Nvidia has just announced at its CES press conference that its new Shield handheld gaming device can connect to users' home PCs to stream and play games. To work, users need an Nvidia Kepler-based graphics card (GTX 650 or GTX 660M or higher), which utilizes a piece of software in GeForce Experience. Games streamed to the device must also support controller input, though Nvidia says some games without controller support can be played by mapping control buttons to the Shield's inputs. The move will allow PC gamers to extend their game sessions to the handheld or through Shield to their TVs without having to lug their computer towers or gaming laptops over to the living room.
In a demo on stage, Nvidia CEO Jen-Hsun Huang played Assassin's Creed III through Steam on the Shield handheld. Nvidia also demonstrated Steam's Big Picture Mode, which passed through the Shield from the PC, ending up on a television. There's no word on a full list of compatible PC games yet, but Nvidia says it will provide one closer to release. And, of course, the Shield won't just play PC games; as a native Android device running the latest version of Jelly Bean, Shield also allows users to play Android games from the Play Store.
Other requirements for streaming PC gaming include a rig with an Intel Core i5 or better, 4GB of system memory, the latest GeForce drivers, Windows 7 or 8, and an 802.11/a/g/n router. The company says that the system uses an H.264 video encoder built into Kepler devices to stream games over home Wi-Fi networks with "ultra-low latency." Since Shield contains HDMI output, this will allow users to play PC games on virtually any display in their household.

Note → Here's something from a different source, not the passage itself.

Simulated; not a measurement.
{"formula": "Ni5GaS", "space_group": "P4/mmm", "property": "plasma frequency and Fermi velocity", "method": {"name": "r²SCAN", "program": "The DFT code and BoltzTraP2 26.3.1", "known_error": "In our tests on 28 metals, its plasma frequencies missed the measured ones by 13% in the median and were mostly too high, most of all in the magnets Fe and FeSn, at 1.7 and 2.6 times the measured."}, "notes": ["BoltzTraP2 interpolated the bands from 581 irreducible k-points. The sums over the Fermi surface are at 300 K, without spin–orbit coupling. The plasma frequency is Drude's, unscreened. All electrons are taken to have one mean free path λ, which isn't calculated. Correlations that make electrons heavier are left out."], "values": {"plasma_frequency_eV": 2.89, "rms_fermi_velocity_1e5_m_per_s": 2.54, "resistivity_times_mean_free_path_1e-16_ohm_m2": 16.7, "lowest_plasma_frequency_eV": 2.8, "highest_plasma_frequency_eV": 2.93, "resistivity_times_mean_free_path_along_best_axis_1e-16_ohm_m2": 15.6, "resistivity_times_mean_free_path_along_worst_axis_1e-16_ohm_m2": 19.2}, "structure": {"cell": {"a": 3.575, "c": 6.195}, "sites": [["Ni", "1a", 0, 0, 0], ["Ni", "4i", 0, 0.5, 0.2856], ["Ga", "1c", 0.5, 0.5, 0], ["S", "1b", 0, 0, 0.5]], "relaxed_in": "r²SCAN", "starting_structure": "a calculated one, made by putting other elements into a structure from the Materials Project or the Crystallography Open Database and relaxing it with the learned potential PET-OMat"}, "ground_state": {"method": "r²SCAN", "program": "dft", "energy_above_hull_meV_per_atom": 16, "magnetic_order": "none"}, "notes_on_the_results": {"notes": ["The plasma frequency is 2.93 eV in the ab plane and 2.80 along c, with a root mean square of 2.89. On their own k-mesh, these sums have 0.56 states per eV and atom at the Fermi level.", "The resistivity times λ is 15.6 × 10⁻¹⁶ Ω m² in the ab plane and 19.2 along c, with a harmonic mean of 16.7."]}, "run_times": {"this_property": ["r²SCAN single point with band energies, 4 runs (7 atoms, 576 k-points): from 15 s (bands at 105 k-points) to 24 s (bands at 320 k-points) on 4 vCPUs, summing to 78 s.", "r²SCAN single point with band energies (7 atoms, 576 k-points, bands at 581 k-points): 10 s on 16 vCPUs (AMD EPYC).", "BoltzTraP2, band interpolation and Boltzmann transport, 3 runs (7 atoms, 7 bands): from 5 s (250 irreducible k-points) to 7 s (581 irreducible k-points) on 4 vCPUs (AMD EPYC), summing to 18 s.", "Together these used 9.1 vCPU-minutes."]}}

We've seen plenty of streaming game demos in the past — there are even some third party apps that already allow users to connect to their home PCs to play games — but this is definitely one of the most impressive and integrated products around. Nvidia hasn't announced a price or release date for the Shield yet (only a Q2 2013 release window), but the device could be the first real option for PC gamers who would prefer to stream games from their home PC rather than cloud services like OnLive or Gaikai.